A multi-dimensional degenerate parabolic equation remains null controllable from any control region that avoids its interior degenerate point.

A machine-rendered reading of the paper's core claim, the machinery that carries it, and where it could break.

The paper establishes that a parabolic equation whose diffusion coefficient vanishes at an interior point can still be driven exactly to zero in finite time. It achieves this by replacing the original degenerate equation with a sequence of uniformly elliptic approximations. Carleman estimates are derived for the approximations to produce an observability inequality that passes to the limit and yields the controllability result. This matters for models of diffusion in inhomogeneous media where degeneracy occurs at isolated locations, because it shows that steering remains possible without placing controls directly at the singular point.

Core claim

We prove null controllability of the multi-dimensional degenerate parabolic equation with an interior degenerate point. The control domain is an arbitrary inner region that excludes the degenerate point. The proof proceeds by approximating the degenerate PDE with a series of uniformly elliptic PDEs of limited regularity, deriving Carleman estimates for these approximate equations, establishing the corresponding observability inequality, and thereby showing that the state can be steered to zero at any final time.

§ Action item
Using the passage on null controllability of a degenerate parabolic equation, answer these questions briefly.
1. Where does the diffusion coefficient of the equation vanish?
2. What kind of estimates are derived for the approximations?
3. According to the section headed "Core claim", what does the control domain exclude?

§ Excerpted data
Relaxed structures: BN

Biaxial strain was applied to BN in the (0001) plane. Positive strain is tensile. The atoms and the rest of the lattice relaxed, so that the only stress is the imposed one.

BN (P-6m2), -1% biaxial strain in the (0001) plane, relaxed in rev-vdW-DF2 (Quantum ESPRESSO):
{"group": "P-6m2", "cell": {"a": 2.487, "c": 6.515}, "sites": [["B", "1a", 0, 0, 0], ["B", "1d", "1/3", "2/3", 0.5], ["N", "1c", "1/3", "2/3", 0], ["N", "1f", "2/3", "1/3", 0.5]]}

BN (P-6m2), -1% biaxial strain in the (0001) plane, relaxed in r2SCAN+rVV10 (VASP):
{"group": "P-6m2", "cell": {"a": 2.477, "c": 6.444}, "sites": [["B", "1a", 0, 0, 0], ["B", "1d", "1/3", "2/3", 0.5], ["N", "1c", "1/3", "2/3", 0], ["N", "1f", "2/3", "1/3", 0.5]]}

BN (P-6m2), +1% biaxial strain in the (0001) plane, relaxed in rev-vdW-DF2 (Quantum ESPRESSO):
{"group": "P-6m2", "cell": {"a": 2.537, "c": 6.52}, "sites": [["B", "1a", 0, 0, 0], ["B", "1d", "1/3", "2/3", 0.5], ["N", "1c", "1/3", "2/3", 0], ["N", "1f", "2/3", "1/3", 0.5]]}

BN (P-6m2), +2% biaxial strain in the (0001) plane, relaxed in rev-vdW-DF2 (Quantum ESPRESSO):
{"group": "P-6m2", "cell": {"a": 2.563, "c": 6.52}, "sites": [["B", "1a", 0, 0, 0], ["B", "1d", "1/3", "2/3", 0.5], ["N", "1c", "1/3", "2/3", 0], ["N", "1f", "2/3", "1/3", 0.5]]}

BN (P-6m2), +2% biaxial strain in the (0001) plane, relaxed in LDA (GPAW):
{"group": "P-6m2", "cell": {"a": 2.539, "c": 6.407}, "sites": [["B", "1a", 0, 0, 0], ["B", "1d", "1/3", "2/3", 0.5], ["N", "1c", "1/3", "2/3", 0], ["N", "1f", "2/3", "1/3", 0.5]]}

BN (P-6m2), +2% biaxial strain in the (0001) plane, other dimensions held, relaxed in rev-vdW-DF2 (Quantum ESPRESSO):
{"group": "P-6m2", "cell": {"a": 2.563, "c": 6.517}, "sites": [["B", "1a", 0, 0, 0], ["B", "1d", "1/3", "2/3", 0.5], ["N", "1c", "1/3", "2/3", 0], ["N", "1f", "2/3", "1/3", 0.5]]}

BN (P-6m2), +2% biaxial strain in the (0001) plane, other dimensions held, relaxed in r2SCAN+rVV10 (VASP):
{"group": "P-6m2", "cell": {"a": 2.552, "c": 6.45}, "sites": [["B", "1a", 0, 0, 0], ["B", "1d", "1/3", "2/3", 0.5], ["N", "1c", "1/3", "2/3", 0], ["N", "1f", "2/3", "1/3", 0.5]]}

BN (P-6m2), +2% biaxial strain in the (0001) plane, other dimensions held, relaxed in LDA (CP2K):
{"group": "P-6m2", "cell": {"a": 2.54, "c": 6.493}, "sites": [["B", "1a", 0, 0, 0], ["B", "1d", "1/3", "2/3", 0.5], ["N", "1c", "1/3", "2/3", 0], ["N", "1f", "2/3", "1/3", 0.5]]}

§ Output
1. At an interior point.
2. Carleman estimates.
3. The degenerate point.